What I haven’t told you yet is that the RMS Olympic was only equipped with 20 lifeboats when it sailed to New York. There could have been up to 64; the naval architects designed special davits to handle that many. Bruce himself authorized the reduction in lifeboats, but not to save money. He lavished funds on the design and construction of the ship. He did it to preserve the ocean view for his prestigious first-class passengers, and maybe to allay any fears they might have. And he was allowed to do it because no one thought the Olympic could sink. He was allowed to do it because the regulations were based on the tonnage of ships less than a quarter of the size of the Olympic, regulations that the government hadn’t upgraded for decades.
Nobody died when the Olympic sank. Because it never did. If it had been the only one of the three huge ships he planned to build that made it onto the high seas, maybe no one would have remembered the lifeboat decision. Everyone would have remembered Bruce as the ambitious pioneering visionary that he was. But that’s not what happened. On this day, 111 years ago, 1,512 passengers and crew lost their lives when the Olympic’s sister ship sank after hitting an iceberg. As with the Olympic, only 20 lifeboats were on board.
While the ship slowly settled into the frigid water, the cry “Women and children first” rang out from the crewmen assigned to load the few lifeboats. All of the first-class and second-class children passengers survived that night. All but four women from first class survived. But 80 children from steerage perished. As for women, 110 died that terrible night.
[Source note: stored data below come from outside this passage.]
Ca₃Al₂Ti₃O₁₂ (Ia3̄d, no. 230), Al on the Ca site; ML-r²SCAN with HSE06 band edges (remark: further charges may be stable); acceptor ionization energy (0/-): 5.49 eV
ordered AgInSe₁.₅S₀.₅ (C2, no. 5), Mg on the In site; ML-r²SCAN with HSE06 band edges (remark: further charges may be stable); acceptor ionization energy (0/-): 0.03 eV
ZnBeTe₂ (Pmn2₁, no. 31), Co on the Zn site; ML-r²SCAN+rVV10 with HSE06 band edges (remark: further charges may be stable); acceptor ionization energy (0/-): 1.31 eV
TbBi2O4Br (P4/mmm), Pb on Bi's site; ML-r²SCAN with HSE06 band edges (remark: further charges may be stable; 4f levels left out); acceptor ionization energy (0/-): 0.61 eV
alpha-cadmium diphosphide, C on the P site; ML-r²SCAN with HSE06 band edges (remark: further charges may be stable); acceptor ionization energy (0/-): 0.55 eV
Ca₃LaGaSb₄ (R3c, no. 161), La on the Ca site; ML-DFT-HSE06 (remark: further charges may be stable); acceptor ionization energy (0/-): 0.53 eV
Cs₂NaErF₆ double perovskite, O on the F site; ML-DFT-HSE06 (remark: further charges may be stable; 4f levels left out); acceptor ionization energy (0/-): 4.69 eV
Ag2ZnSiS4 (I-42m), Al on Si's site; ML-r²SCAN with HSE06 band edges (remark: further charges may be stable); acceptor ionization energy (0/-): 0.25 eV
TiSn₇O₁₆ (Immm, no. 71), Al on the Sn site; ML-r²SCAN with HSE06 band edges (remark: further charges may be stable); acceptor ionization energy (0/-): 0.79 eV
HgAl₄As₄Se (R3m, no. 160), vacancy on the Se sublattice; ML-r²SCAN with HSE06 band edges (remark: further charges may be stable); acceptor ionization energy (0/-): 1.38 eV
AgZn2AlTe4 (I-42m), As on Te's site; ML-DD-RSH-CAM (remark: further charges may be stable); acceptor ionization energy (0/-): 0.42 eV
BeSiN2 (Pna21), C on N's site; ML-r²SCAN with HSE06 band edges (remark: further charges may be stable); acceptor ionization energy (0/-): 2.13 eV
LaPO4 (Pbcn), P on La's site; ML-DD-RSH-CAM (remark: further charges may be stable); acceptor ionization energy (0/-): 6.52 eV
PoZrO4 (P21), N on O's site; ML-DFT-HSE06 (remark: further charges may be stable); acceptor ionization energy (0/-): 1.35 eV
ordered BeSn₀.₅Ge₀.₅As₂ (I4̄, no. 82), Ga on the Ge site; ML-r²SCAN with HSE06 band edges (remark: further charges may be stable); acceptor ionization energy (0/-): 0.01 eV
CaMg₂BiAs (P3m1, no. 156), Rh on the Ca site; ML-DFT-HSE06 (remark: further charges may be stable); acceptor ionization energy (0/-): 0.44 eV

Bruce watched as the crew began to lower the last departing lifeboat. Then, he stepped in. He left behind his compatriots Captain Edward Smith and Chief Naval Architect Thomas Andrews. He was one of only 16% of adult male passengers that survived. Some say that no women or children were around to go first when that lifeboat was launched. Some say he had spent the hours before rendering assistance to as many as he could. Some say his death would have been useless and just added one more number to the final ghastly tally.
Perhaps.
The court of public opinion can be unforgiving. It does not remember the astounding fruits of Bruce’s vision. It does not remember that he took the company his father founded to unexpected heights. It does not associate with him the faithful and heroic service of the almost identical sister ship he built. It only remembers the two horrible choices that defined him ever after.
Fairly or not, we are sometimes remembered only for our poor decisions. J. Bruce Ismay, President of the White Star Line, will forever be remembered as the man who cheated so many of a chance to survive an icy sea. And he will always be known by the moniker the newspapers gave him in 1912: The Coward of the Titanic.
Little known but important fact. Maybe this is an argument for government regulation.